> Task objective
According to the text below about aviation in SL, which two aircraft did the writer end up getting?

Taking wing

After my recent outings by boat to the Blake Sea and further afield to Second Norway, I became intrigued by the idea of aviation in SL.

Now, truth be told, I have owned an SL helicopter (rarely used) and I did recently pick up the wonderful Lepidoptera (which I still think is pretty amazing), and I love to occasionally zap around on my little Neuspa. However, I’ve never really tried my hand at piloting an aeroplane in SL (much to my shame, given my father actually does fly RL, and has had me at the controls of his ‘plane).

So, spurred on by the number of aircraft flying around Blake Sea, I decided to give things a go. Again, I’ll be honest here. I wasn’t sure how I’d take to things, so I too a cautious approach, and perused the SL Marketplace, visited a few in-world stores and saw what was available. I didn’t want anything “high performance”; I just wanted something to enjoy, and perhaps share with a friend or two. While I did find a couple of attractive light aircraft, I decided that, initially, I’d wet my feet (so to speak) with a couple of freebie offerings, and then if I liked things, would up the stakes from there.

I ended up getting two aircraft: a Terra Stingray and the Pitts S2C – and the proved to be very, very different in handling!

The Stingray is from Steve “Cubey” Cavers of Abbot’s Aerodrome fame. He’s actually single-handedly responsible for getting me into SL skydiving waaay back in 2007, and which I still enjoy today; Ziki Questi and I were going to try to do a “Felix” and make an almighty freefall jump in SL… but I digress.

The Terra Stingray

The Stingray is a jet aircraft with land and sea capabilities. It comes packed with features, including colour and decal changing, a flight HUD, menu system, and – in typical SL fashion – also coverts itself into a speedboat or submarine!

I started my flight in the Stingray from Ey Ren’s awesome new airport at Second Norway. This in itself is a magnificent build making prime use of the available space (departure area, complete with signage, check-in desks, security, etc., all neatly tucked under the runways, taxiways and airport apron).

> The data
Estimates, from a fitted model

Columns: ML-estimated refractive index; ML-estimated bulk modulus [GPa]
Rb2Co2Cr3O12: 2.0, 31.1
Br2 Cu1 H4 O2: 1.8, 19.1
Co5 Nd3 S12: 3.4, 87
K0.16Rb0.84Cl: 1.5, 16.9
Sr3BaSi2O8: 1.8, 90
N2H8SeCl6: 1.8, 11.6
F4 Mg1 Na2: 1.3, 58
chlorine monoxide (ClO): 1.6, 6.7
K1 Mn2 O6 Sb1: 2.0, 82
Zn2Al2PbO6: 1.9, 95
NaSrVO4: 1.8, 63
cesium hexafluorostannate (Cs2SnF6): 1.4, 18.5
H2 O10 Rb2 Si3 Ti1: 1.7, 54
Zn1.007Te0.9355S0.0095Sb0.049: 2.8, 49.9
Ca3NbAl3Si2O14 [P321]: 1.7, 108
CuClF: 1.9, 28.4
Zr0.45Y0.55O1.893: 2.0, 166
Bi2MgSnO6: 2.3, 111
Cl4 H12 Mg1 N2 O2: 1.6, 21.4
Cl2 H6 Mg1 Y2: 2.1, 43.6
Fe0.63B0.07Mg0.2Mn0.1O2H2: 1.7, 62
Cl6 K3 Mn1 Rb1: 1.6, 19.6
CuWCO6: 2.0, 72
Lu6 Mo1 S12: 2.8, 70
Ca3 In2 Te6: 2.8, 26.5
praseodymium aluminum borate (PrAl3(BO3)4): 1.8, 181
Cd0.2Ba0.8F2: 1.5, 61
La1 O8 Sc1 Ta2: 2.2, 162
Co2 Cs2 O12 S3: 1.6, 32.1
Ba1 Mo5 O26 Ta4: 2.0, 46.7
Rb2Sn2Se3O12: 1.7, 34.0
rubidium tellurate (Rb2TeO4): 1.6, 32.9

> Solution
The writer got a Terra Stingray and the Pitts S2C.